The other reason for this flight (apart from the fun of actually flying, of course…) is to maintain currency. No, I'm nowhere near losing instrument currency legally, but I like to keep my hand in, and as long as someone like Boyan's up for it, a decent workout like this evening's keeps me sharp. Or sharper than if I just did the minimums, I hope.

August 16, 2006

Yet Another JABBAS

It never gets old: the sunset from 2,500' over San Francisco Bay, the beautifully-textured and shaped marine layer pouring through the Golden Gate with the two red towers sticking out, the reds, purples, golds, and browns of the Marin headlands and Mt Tamalpais, the lights and reflections of The City itself from the shoreline, the ships and boats on the Bay, the bridges, the distant brooding darkness of Mt Diablo, the busy-but-friendly flight following from NorCal Approach…. Just Another Boring Bay Area Sunset, I guess, this time with Sheena C., another colleague from my day job, who's consented to potter about in the little 172 with me for an hour or two's meandering around the Bay, entirely VFR for once. A nice leisurely trip from Hayward up over the Diablo Valley, a short landing at Napa (KAPC), then a long slow lazy go-where-we-want thing over Angel Island, Alcatraz, Fisherman's Wharf, Marin, the Bridge, etc. Not a bad diversion from the strains of the day.

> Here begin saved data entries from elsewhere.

Computed values

## amorphous 4:2:3 indium-gallium-zinc oxide, O atom (bonded to 1 In, 1 Ga and 1 Zn; 2.97 Å from the defect) at interstitial H (charge -1; as H on metal; nearest metals In at 1.9 Å, In at 2.1 Å, In at 3.0 Å, Zn at 3.3 Å and Ga at 3.6 Å)
HSE06 on r2SCAN geometries results
remark: such values missed their lab check; a learned potential made the glass; usually not the lowest form at this charge; the sign means little, as η is near 1
¹⁷O quadrupolar coupling constant C_Q: 4.84 MHz

## amorphous 2:1:1 indium-gallium-zinc oxide, O atom (bonded to 2 In, 1 Ga and 1 Zn; 3.13 Å from the defect) at an O vacancy holding two H (charge 0; as two H on metals; the missing O was bonded to 1 In, 1 Ga and 1 Zn; nearest metals Zn at 1.5 Å, Ga at 2.0 Å, In at 2.2 Å, Ga at 2.8 Å and Zn at 3.7 Å)
r2SCAN results
remark: such values missed their lab check; a learned potential made the glass
¹⁷O quadrupolar coupling constant C_Q: 2.52 MHz
EFG tensor asymmetry: 0.43

## a-InGaZnO4 (cooling rate 270 K/ps), O atom (bonded to 1 In and 2 Ga; 2.65 Å from the defect) at an O vacancy holding one H (charge +1; as H on metal; the missing O was bonded to 1 In, 1 Ga and 1 Zn; nearest metals Ga at 2.0 Å, In at 2.1 Å, Zn at 2.7 Å, In at 3.1 Å and Ga at 3.4 Å)
HSE06 on r2SCAN geometries results
remark: such values missed their lab check; a learned potential made the glass
¹⁷O quadrupolar coupling constant C_Q: 5.94 MHz

## amorphous 10:1:1 indium-gallium-zinc oxide, O atom (neighbours In at 2.11 Å (which has 5 O), In at 2.23 Å (4 O), In at 2.25 Å (5 O), In at 2.34 Å (5 O); 2.09 Å from the defect) at an O vacancy (charge +2; the missing O was bonded to 4 In; nearest metals In at 2.1 Å, In at 2.3 Å, In at 2.7 Å, In at 2.9 Å and In at 3.2 Å)
HSE06 on r2SCAN geometries results
remark: such values missed their lab check; a learned potential made the glass
¹⁷O quadrupolar coupling constant C_Q: -2.60 MHz
EFG tensor asymmetry: 0.66

## amorphous In-Ga-Zn oxide (In:Ga:Zn = 3:1:1), O atom (bonded to 3 In and 1 Zn at 2.00 to 2.29 Å), defect-free, quenched sample 2
LAK on r2SCAN geometries results
remark: such values missed their lab check; a learned potential made the glass
¹⁷O quadrupolar coupling constant C_Q: -1.94 MHz

## amorphous 1:4:1 indium-gallium-zinc oxide, O atom (neighbours Ga at 1.89 Å (which has 4 O), Ga at 1.91 Å (5 O), Ga at 2.03 Å (4 O); 2.38 Å from the defect) at interstitial H (charge -1; as H on metal; nearest metals Zn at 1.6 Å, Ga at 1.8 Å, Ga at 2.7 Å, Ga at 3.4 Å and Ga at 3.4 Å)
r2SCAN results
remark: such values missed their lab check; a learned potential made the glass; usually not the lowest form at this charge
¹⁷O quadrupolar coupling constant C_Q: 5.81 MHz
EFG tensor asymmetry: 0.44

## amorphous 2:2:1 indium-gallium-zinc oxide, O atom (bonded to 3 In and 1 Ga; 2.90 Å from the defect) at interstitial H (charge -1; as H on metal; nearest metals In at 1.9 Å, In at 2.0 Å, Zn at 2.5 Å, Ga at 2.7 Å and Zn at 3.1 Å)
HSE06 on r2SCAN geometries results
remark: such values missed their lab check; a learned potential made the glass; usually not the lowest form at this charge; includes a lasting rearrangement of the glass
¹⁷O quadrupolar coupling constant C_Q: 1.68 MHz

## amorphous Ga-Zn-O with Ga:Zn = 1:5, O atom (bonded to 1 Ga and 2 Zn; to 1 Ga and 3 Zn without the defect; 2.64 Å from the defect) at an O vacancy (charge +2; the missing O was bonded to 1 Ga and 3 Zn; nearest metals Zn at 2.3 Å, Zn at 2.4 Å, Ga at 2.7 Å, Zn at 2.7 Å and Zn at 3.2 Å)
LAK on r2SCAN geometries results
remark: such values missed their lab check; a learned potential made the glass
¹⁷O quadrupolar coupling constant C_Q: 4.89 MHz

## amorphous 1:1:2 indium-gallium-zinc oxide, O atom (bonded to 2 In and 2 Zn at 1.97 to 2.12 Å), defect-free, quenched sample 6
HSE06 on r2SCAN geometries results
remark: such values missed their lab check; a learned potential made the glass
¹⁷O quadrupolar coupling constant C_Q: 1.58 MHz

## amorphous In-Ga-O with In:Ga = 1:5, O atom (bonded to 3 Ga; 3.80 Å from the defect) at interstitial H (charge +1; as a hydroxyl; nearest metals Ga at 2.4 Å, Ga at 2.6 Å, In at 2.7 Å, Ga at 2.9 Å and Ga at 3.6 Å)
r2SCAN results
remark: such values missed their lab check; a learned potential made the glass
¹⁷O quadrupolar coupling constant C_Q: 4.86 MHz
EFG tensor asymmetry: 0.67

## amorphous In-Ga-O with In:Ga = 1:1, O atom (bonded to 1 In and 2 Ga; 3.74 Å from the defect) at interstitial H (charge -1; as H on metal; nearest metals Ga at 1.6 Å, In at 1.8 Å, Ga at 3.3 Å, In at 3.3 Å and In at 3.5 Å)
r2SCAN results
remark: such values missed their lab check; a learned potential made the glass; usually not the lowest form at this charge; includes a lasting rearrangement of the glass
¹⁷O quadrupolar coupling constant C_Q: 5.70 MHz
EFG tensor asymmetry: 0.74

## amorphous Ga-Zn-O with Ga:Zn = 5:1, O atom (bonded to 3 Ga; 3.83 Å from the defect) at an O vacancy (charge +2; the missing O was bonded to 2 Ga and 1 Zn; nearest metals Ga at 2.0 Å, Zn at 2.4 Å, Ga at 2.9 Å, Ga at 3.0 Å and Ga at 3.1 Å)
r2SCAN results
remark: such values missed their lab check; a learned potential made the glass; includes a lasting rearrangement of the glass
¹⁷O quadrupolar coupling constant C_Q: 5.90 MHz
EFG tensor asymmetry: 0.05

Simulation summary

- VMo7 (space group #123): TASK density of states within about 0.2 eV of the Fermi energy 0.497 states/eV per atom
- HfAu2 (space group #139): WC density of states within about 0.2 eV of the Fermi energy 0.497 states/eV per atom, average v_F 2.991 10⁵ m/s
- Pb2TaO4 (space group #139), on the lattice of Ba2TaO4: TM density of states within about 0.2 eV of the Fermi energy 0.413 states/eV per atom
- Li7Al (space group P-1): HISS density of states within about 0.2 eV of the Fermi energy 0.282 states/eV per atom, modulus of rigidity (Hill average) 9.73 GPa, polycrystalline Young's modulus (Hill) 24.93 GPa, VRH Poisson's ratio 0.282, longitudinal sound velocity v_l (polycrystalline) 6.173 km s⁻¹, polycrystalline shear wave velocity 3.403 km s⁻¹
- Au5Zn3 (space group #123), at 20 GPa: LDA density of states within about 0.2 eV of the Fermi energy 0.226 states/eV per atom
- Pd3Zn (space group Cmmm): LDA density of states within about 0.2 eV of the Fermi energy 0.841 states/eV per atom, average v_F 3.871 10⁵ m/s
- Pt2In (space group P63/mmc), on the lattice of Ni2In: PBEsol+SOC density of states within about 0.2 eV of the Fermi energy 0.278 states/eV per atom
- In2Ga2N3As (space group #156): GGA-PBEsol density of states within about 0.2 eV of the Fermi energy 0.097 states/eV per atom
- TaNb6 (space group #139), +2.4% biaxial strain in the (001) plane: HSE06 (remark: doubtful: the k-mesh, or the interpolation on it, may be too coarse) density of states within about 0.2 eV of the Fermi energy 1.214 states/eV per atom
- TaSbRh6 (space group #123), -2.4% uniaxial strain along [110]: HSE06 density of states within about 0.2 eV of the Fermi energy 0.405 states/eV per atom, strain energy 11.08 meV per atom, tension-positive uniaxial stress -10.59 GPa
- HfMnIr2 (space group #225): OFR2 density of states within about 0.2 eV of the Fermi energy 0.299 states/eV per atom, average v_F 4.032 10⁵ m/s, degree of spin polarisation around E_F 2.88 %, largest on-site spin moment 3.926 μB
- Zn3CuSe4 (space group P-43m): r²SCAN (remark: doubtful: the average over energy may be far from the value at the Fermi level itself, and can even change the other way) density of states within about 0.2 eV of the Fermi energy 0.608 states/eV per atom
- FeCo2Ni (space group I-4m2): r²SCAN density of states within about 0.2 eV of the Fermi energy 0.696 states/eV per atom, average v_F 4.047 10⁵ m/s, degree of spin polarisation around E_F -62.67 %, modulus of rigidity (Hill average) 81.11 GPa, polycrystalline Young's modulus (Hill) 215.2 GPa, C11 253.3 GPa
- UCo5Si3 (space group P4/mmm), +1.5% biaxial strain in the (001) plane: HSE06 density of states within about 0.2 eV of the Fermi energy 0.317 states/eV per atom, degree of spin polarisation around E_F 2.18 %, largest on-site spin moment 2.042 μB
- FeNiPt6 (space group I4/mmm): rMS-RPBEl density of states within about 0.2 eV of the Fermi energy 0.791 states/eV per atom, degree of spin polarisation around E_F -9.58 %, largest on-site spin moment 3.339 μB
- HfTi3C2N2 (space group Pmmm), -1% biaxial strain in the (001) plane: r²SCAN density of states within about 0.2 eV of the Fermi energy 0.261 states/eV per atom, strain energy 4.159 meV per atom, mean biaxial stress (tension positive) -6.340 GPa
- AlB2 (space group P6/mmm), +2% uniaxial strain along [11-20]: GGA-PBEsol density of states within about 0.2 eV of the Fermi energy 0.124 states/eV per atom, strain energy 5.744 meV per atom, tension-positive uniaxial stress 10.69 GPa
- Zr3Ir2PdGaAl2 (space group #38): MS-PBEl density of states within about 0.2 eV of the Fermi energy 0.435 states/eV per atom
- anti-CdI2-type Ti2O, +1% uniaxial strain along [0001], other dimensions held: GGA-PBEsol density of states within about 0.2 eV of the Fermi energy 0.372 states/eV per atom, average v_F 3.681 10⁵ m/s, strain energy 1.246 meV per atom, tension-positive uniaxial stress 3.562 GPa
- MgCo2BiO6 (space group R3), -3% biaxial strain in the (0001) plane: GGA-PBEsol density of states within about 0.2 eV of the Fermi energy 0.390 states/eV per atom, strain energy 20.08 meV per atom, mean biaxial stress (tension positive) -10.66 GPa
- WMnAs (space group #129): GGA-PBEsol (remark: not the ground state) density of states within about 0.2 eV of the Fermi energy 0.772 states/eV per atom, degree of spin polarisation around E_F -18.39 %, C11 129.7 GPa, C12 138.4 GPa, C13 107.3 GPa, C33 289.5 GPa
- NbRh2Zn (space group #139), +5.4% shear strain between [001] and [110]: r²SCAN density of states within about 0.2 eV of the Fermi energy 0.359 states/eV per atom, average v_F 5.747 10⁵ m/s, strain energy 14.42 meV per atom, shear stress component 5.831 GPa
- NbV4Rh (space group #216), +3% uniaxial strain along [001], other dimensions held: HSE06 density of states within about 0.2 eV of the Fermi energy 0.824 states/eV per atom, strain energy 11.10 meV per atom, tension-positive uniaxial stress 8.023 GPa
- ScPtSi (space group #109), on the lattice of GdPtSi: GGA-PBEsol density of states within about 0.2 eV of the Fermi energy 0.692 states/eV per atom
- B2 AgSc (space group Pm-3m): LDA density of states within about 0.2 eV of the Fermi energy 0.874 states/eV per atom, average v_F 4.304 10⁵ m/s
- La2LiAuIn4 (space group #38): LDA density of states within about 0.2 eV of the Fermi energy 0.532 states/eV per atom
- Sc6RuS2 (space group #189): WC density of states within about 0.2 eV of the Fermi energy 0.960 states/eV per atom
- LaPdInGa2 (space group #44), +3% biaxial strain in the (100) plane: r²SCAN density of states within about 0.2 eV of the Fermi energy 0.497 states/eV per atom, strain energy 16.53 meV per atom, mean biaxial stress (tension positive) 3.843 GPa
- ScTi2N3 (space group #164), on the lattice of ScHf2N3: r²SCAN density of states within about 0.2 eV of the Fermi energy 0.375 states/eV per atom
- Nb2Ti2BiSb (space group #107): HSE06 density of states within about 0.2 eV of the Fermi energy 0.574 states/eV per atom, modulus of rigidity (Hill average) 22.68 GPa, polycrystalline Young's modulus (Hill) 63.42 GPa, C11 107.5 GPa, C12 90.05 GPa, C13 90.04 GPa
- TiTe (space group P-6m2): HISS density of states within about 0.2 eV of the Fermi energy 0.173 states/eV per atom, average v_F 2.757 10⁵ m/s
- Mn6O (space group #162): LDA+U density of states within about 0.2 eV of the Fermi energy 0.925 states/eV per atom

Back at Hayward we sit on a bench in the late evening calm and eat a snack in the darkness beside the club. We watch a few late stragglers arriving or departing on 28L long after the tower's closed for the night, and talk about the flight. Sheena's been in small planes before, but as she says, flying in California is so different from flying in most of Texas or over the fly-over states where she flew — here's there's always the landscape: mountains, oceans, canyons, rivers… and it's hypnotically-beautiful rather than just hypnotic.

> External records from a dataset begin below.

Q: What does HSE06 give for Ga$_2$GeSe (space group I$\bar{4}$2d)?
A: The HSE06 Fermi surface complexity factor for electrons is 0.9, the smallest principal electron effective mass (HSE06) is 0.07 m_e, the HSE06 conduction-band effective mass in the heavy-mass direction is 0.07 m_e, the smallest HSE06 direct gap between the first and second conduction bands near the band edge is 0.72 eV, the assured Fermi surface complexity factor for electrons from HSE06 is 0.9 and the assured electron density-of-states effective mass (HSE06) is 0.07 m_e.

Task: estimate the HSE06 result for Ag$_4$HgGe$_2$S$_7$ (space group Cc).
Answer: HSE06 Fermi surface complexity factor for electrons 0.9, smallest principal electron effective mass (HSE06) 0.17 m_e, HSE06 conduction-band effective mass in the heavy-mass direction 0.23 m_e, smallest HSE06 direct gap between the first and second conduction bands near the band edge 1.09 eV, assured Fermi surface complexity factor for electrons from HSE06 0.9 and assured electron density-of-states effective mass (HSE06) 0.20 m_e

Q: What does HSE06 give for CdGa$_4$As$_4$S (space group R3m)?
A: The HSE06 Fermi surface complexity factor for electrons is 0.9, the smallest principal electron effective mass (HSE06) is 0.08 m_e, the HSE06 conduction-band effective mass in the heavy-mass direction is 0.09 m_e, the smallest HSE06 direct gap between the first and second conduction bands near the band edge is 0.28 eV, the assured Fermi surface complexity factor for electrons from HSE06 is 0.9 and the assured electron density-of-states effective mass (HSE06) is 0.08 m_e.

Task: estimate the HSE06 result for Cu2ZnGeTeS3 (space group Cm).
Answer: HSE06 Fermi surface complexity factor for electrons 1, smallest principal electron effective mass (HSE06) 0.20 m_e, HSE06 conduction-band effective mass in the heavy-mass direction 0.25 m_e, smallest HSE06 direct gap between the first and second conduction bands near the band edge 1.22 eV, assured Fermi surface complexity factor for electrons from HSE06 0.9 and assured electron density-of-states effective mass (HSE06) 0.19 m_e

Task: estimate the HSE06 result for CuAl3Sb2Se2 (space group P-4m2).
Answer: HSE06 Fermi surface complexity factor for electrons 0.9, smallest principal electron effective mass (HSE06) 0.17 m_e, HSE06 conduction-band effective mass in the heavy-mass direction 0.19 m_e, smallest HSE06 direct gap between the first and second conduction bands near the band edge 0.51 eV, assured Fermi surface complexity factor for electrons from HSE06 0.9 and assured electron density-of-states effective mass (HSE06) 0.16 m_e

Q: What does HSE06 give for Cu$_2$SiTe$_3$ (space group Cc)?
A: The HSE06 Fermi surface complexity factor for electrons is 1.1, the smallest principal electron effective mass (HSE06) is 0.24 m_e, the HSE06 conduction-band effective mass in the heavy-mass direction is 0.66 m_e, the smallest HSE06 direct gap between the first and second conduction bands near the band edge is 0.14 eV, the assured Fermi surface complexity factor for electrons from HSE06 is 1.1 and the assured electron density-of-states effective mass (HSE06) is 0.40 m_e.

Task: estimate the HSE06 result for Ga$_3$PSe$_3$ (space group R3m).
Answer: HSE06 Fermi surface complexity factor for electrons 1.2, smallest principal electron effective mass (HSE06) 0.19 m_e, HSE06 conduction-band effective mass in the heavy-mass direction 0.29 m_e, smallest HSE06 direct gap between the first and second conduction bands near the band edge 0.04 eV, assured Fermi surface complexity factor for electrons from HSE06 1.1 and assured electron density-of-states effective mass (HSE06) 0.25 m_e

Task: estimate the HSE06 result for Ag2CdSiS4 (space group Pmn21).
Answer: HSE06 Fermi surface complexity factor for electrons 1, smallest principal electron effective mass (HSE06) 0.23 m_e, HSE06 conduction-band effective mass in the heavy-mass direction 0.26 m_e, smallest HSE06 direct gap between the first and second conduction bands near the band edge 1.16 eV, assured Fermi surface complexity factor for electrons from HSE06 1 and assured electron density-of-states effective mass (HSE06) 0.23 m_e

The idyl's spoiled completely by Sheena getting stung by a bee as we sit there eating. I'm never going to hear the end of this one — she survives what everyone's telling her is a dangerous thing to do ("those small planes are always falling out of the sky!!") only to be bitten by a bee. I drive her back to her place wondering whether she's going to die from anaphylactic shock or whatever, but she makes it back to her place without any obvious problems.

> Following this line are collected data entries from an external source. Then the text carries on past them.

Formula	Case	Method	Remark	Result
InGaZnO4 (amorphous, low density, 5.24 g/cm³)	Ga atom (bonded to 4 O; 3.70 Å from the defect) at an O vacancy holding one H (charge -1; as H on metal; the missing O was bonded to 1 In and 2 Zn; nearest metals Zn at 1.9 Å, In at 2.4 Å, Zn at 2.8 Å, Ga at 3.2 Å and Ga at 3.4 Å)	LAK on r2SCAN geometries	such values missed their lab check; a learned potential made the glass; metals trap two of the electrons, and in HSE06 such forms are almost never as stable as charge +1	⁷¹Ga NMR quadrupolar coupling parameter C_Q 13.4 MHz
amorphous In-Ga-Zn-O (In:Ga:Zn = 1:3:2)	Ga atom (bonded to 5 O; 3.39 Å from the defect) (the higher in coupling of 2 such) at interstitial H (charge +1; as a hydroxyl; nearest metals Ga at 2.5 Å, Zn at 2.7 Å, In at 2.8 Å, Ga at 3.4 Å and Ga at 3.4 Å)	LAK on r2SCAN geometries	such values missed their lab check; a learned potential made the glass	⁷¹Ga NMR quadrupolar coupling parameter C_Q 15.8 MHz
amorphous In-Ga-Zn-O (In:Ga:Zn = 1:4:1)	Ga atom (bonded to 4 O at 1.81 to 1.89 Å), pristine, quenched model 1	r²SCAN	such values missed their lab check; a learned potential made the glass; the sign means little, as η is near 1	⁷¹Ga NMR quadrupolar coupling parameter C_Q -15.3 MHz; quadrupolar asymmetry 0.91
amorphous In-Ga-Zn-O (In:Ga:Zn = 2:2:1)	Ga atom (bonded to 5 O; 3.96 Å from the defect) at interstitial H (charge -1; as H on metal; nearest metals In at 1.9 Å, In at 2.0 Å, In at 2.2 Å, Zn at 2.9 Å and Ga at 3.2 Å)	LAK on r2SCAN geometries	such values missed their lab check; a learned potential made the glass; usually not the lowest form at this charge	⁷¹Ga NMR quadrupolar coupling parameter C_Q 16.8 MHz
amorphous In-Ga-Zn oxide (In:Ga:Zn = 1:1:2)	Ga atom (bonded to 5 O; to 4 O without the defect; 2.71 Å from the defect) at interstitial H (charge -1; as a hydroxyl; nearest metals Zn at 2.5 Å, Zn at 2.5 Å, Zn at 2.6 Å, Ga at 2.7 Å and In at 2.8 Å)	LAK on r2SCAN geometries	such values missed their lab check; a learned potential made the glass; metals trap two of the electrons, and in HSE06 such forms are almost never as stable as charge +1; includes a lasting rearrangement of the glass	⁷¹Ga NMR quadrupolar coupling parameter C_Q -10.8 MHz
amorphous GaZnO_x (Ga/Zn = 2/1)	Ga atom (bonded to 4 O; 3.14 Å from the defect) at an O vacancy (charge +2; the missing O was bonded to 3 Ga; nearest metals Ga at 2.0 Å, Ga at 2.2 Å, Ga at 2.4 Å, Zn at 3.1 Å and Ga at 3.1 Å)	LAK on r2SCAN geometries	such values missed their lab check; a learned potential made the glass	⁷¹Ga NMR quadrupolar coupling parameter C_Q 17.3 MHz
Ga2O3 in the amorphous phase	Ga atom (bonded to 4 O; 3.28 Å from the defect) at interstitial H (charge +1; as a hydroxyl; nearest metals Ga at 2.4 Å, Ga at 2.5 Å, Ga at 2.7 Å, Ga at 3.1 Å and Ga at 3.3 Å)	r²SCAN	such values missed their lab check; a learned potential made the glass; includes a lasting rearrangement of the glass	⁷¹Ga NMR quadrupolar coupling parameter C_Q -16.1 MHz; quadrupolar asymmetry 0.89
amorphous In-Ga-Zn-O (In:Ga:Zn = 3:1:2)	Ga atom (bonded to 5 O; to 4 O without the defect; 2.45 Å from the defect) at an O vacancy holding two H (charge +2; as one H on metal and a hydroxyl; the missing O was bonded to 2 In and 1 Ga; nearest metals In at 2.1 Å, In at 2.4 Å, Ga at 2.4 Å, Ga at 3.2 Å and Zn at 3.5 Å)	r²SCAN	such values missed their lab check; a learned potential made the glass	⁷¹Ga NMR quadrupolar coupling parameter C_Q -18.3 MHz; quadrupolar asymmetry 0.59
amorphous InGaO_x (In/Ga = 1/2)	Ga atom (bonded to 5 O at 1.89 to 1.99 Å), pristine, quenched model 2	HSE06 on r2SCAN geometries	such values missed their lab check; a learned potential made the glass	⁷¹Ga NMR quadrupolar coupling parameter C_Q -17.6 MHz
amorphous In-Ga oxide (In:Ga = 1:5)	Ga atom (bonded to 4 O; 3.81 Å from the defect) at interstitial H (charge -1; as a hydroxyl; nearest metals Ga at 2.6 Å, Ga at 2.6 Å, In at 2.8 Å, Ga at 3.1 Å and Ga at 3.1 Å)	LAK on r2SCAN geometries	such values missed their lab check; a learned potential made the glass; metals trap two of the electrons, and in HSE06 such forms are almost never as stable as charge +1	⁷¹Ga NMR quadrupolar coupling parameter C_Q -19.7 MHz
amorphous In-Ga-Zn-O (In:Ga:Zn = 1:2:1)	Ga atom (bonded to 5 O; 3.72 Å from the defect) at interstitial H (charge -1; as a hydroxyl; nearest metals Ga at 2.4 Å, In at 2.5 Å, Ga at 3.0 Å, In at 3.3 Å and Ga at 3.3 Å)	LAK on r2SCAN geometries	such values missed their lab check; a learned potential made the glass; metals trap two of the electrons, and in HSE06 such forms are almost never as stable as charge +1; includes a lasting rearrangement of the glass	⁷¹Ga NMR quadrupolar coupling parameter C_Q -21.9 MHz
amorphous In-Ga-Zn oxide (In:Ga:Zn = 10:1:1)	Ga atom (with a share of the trapped electrons; neighbours O at 1.84, 1.85 and 1.94 Å; nearest metal In at 2.81 Å; 2.66 Å from the defect) at interstitial H (charge -1; as a hydroxyl; nearest metals In at 2.6 Å, Ga at 2.7 Å, In at 2.7 Å, In at 2.7 Å and In at 2.8 Å)	LAK on r2SCAN geometries	such values missed their lab check; a learned potential made the glass; it may ionize in a larger cell; metals trap two of the electrons, and in HSE06 such forms are almost never as stable as charge +1	⁷¹Ga NMR quadrupolar coupling parameter C_Q -17.3 MHz; quadrupolar asymmetry 0.78
amorphous Ga-Zn oxide (Ga:Zn = 5:1)	Ga atom (bonded to 5 O at 1.90 to 1.99 Å) (the lower in coupling of 2 such), defect-free, quenched sample 2	HSE06 on r2SCAN geometries	such values missed their lab check; a learned potential made the glass	⁷¹Ga NMR quadrupolar coupling parameter C_Q -14.7 MHz
amorphous In-Ga oxide (In:Ga = 1:1)	Ga atom (bonded to 4 O; to 5 O without the defect; 3.56 Å from the defect) at interstitial H (charge +1; as a hydroxyl; nearest metals In at 2.7 Å, In at 2.7 Å, In at 2.7 Å, Ga at 3.0 Å and In at 3.3 Å)	LAK on r2SCAN geometries	such values missed their lab check; a learned potential made the glass	⁷¹Ga NMR quadrupolar coupling parameter C_Q 15.4 MHz
amorphous In-Ga-Zn oxide (In:Ga:Zn = 3:2:1)	Ga atom (bonded to 4 O at 1.81 to 1.89 Å), defect-free, quenched sample 1	r2SCAN with semicore states	such values missed their lab check; a learned potential made the glass	⁷¹Ga NMR quadrupolar coupling parameter C_Q -15.4 MHz
amorphous Ga-Zn oxide (Ga:Zn = 1:1)	Ga atom (bonded to 4 O at 1.83 to 1.87 Å) (the lower in coupling of 2 such), defect-free, quenched sample 1	r2SCAN with semicore states	such values missed their lab check; a learned potential made the glass	⁷¹Ga NMR quadrupolar coupling parameter C_Q -16.1 MHz
amorphous In-Ga-Zn-O (In:Ga:Zn = 4:1:1)	Ga atom (bonded to 4 O at 1.81 to 1.89 Å), pristine, quenched model 2	r²SCAN	such values missed their lab check; a learned potential made the glass	⁷¹Ga NMR quadrupolar coupling parameter C_Q -12.9 MHz; quadrupolar asymmetry 0.33
amorphous In-Ga-Zn-O (In:Ga:Zn = 2:1:1)	Ga atom (bonded to 4 O; to 5 O without the defect; 3.39 Å from the defect) at interstitial H (charge -1; as H on metal; nearest metals Zn at 1.6 Å, In at 2.1 Å, Ga at 2.7 Å, Zn at 2.8 Å and In at 3.2 Å)	r²SCAN	such values missed their lab check; a learned potential made the glass; usually not the lowest form at this charge	⁷¹Ga NMR quadrupolar coupling parameter C_Q 22.8 MHz; quadrupolar asymmetry 0.19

[Two day later: Sheena's entire arm managed to get incredibly itchy and there's still an angry red patch around the sting, but otherwise there's no obvious harm. I guess I survived that one…].

August 10, 2006

By Any Means Necessary, Redux

During my instrument training I had an irritating time one night on the VOR A approach into Tracy (KTCY). The published missed approach procedure for that approach struck me as particularly difficult to fly, and I wrote that in hindsight it would have been easier (and safer, I guess) to ignore the written missed instructions (which included getting onto the SAC 157 radial inbound) and just fly the "wrong" radial (ECA 229) with DME to the missed approach holding point (TRACY intersection). The hold is so close to the airport itself that there's little chance of intersecting and tracking the SAC-157 radial before getting past TRACY intersection.

Well, lo and behold, here's a NOTAM I just noticed:

!FDC 6/0993 TCY FI/T TRACY MUNI, TRACY, CA.
VOR OR GPS A, AMDT 5...
MISSED APPROACH: IMMEDIATE CLIMBING RIGHT TURN TO 2000 VIA
HEADING 320 AND ECA R-229 TO TRACY INT AND HOLD.
DME REQUIRED.

Someone's listening, I guess :-). Or someone complained loud enough… (not me).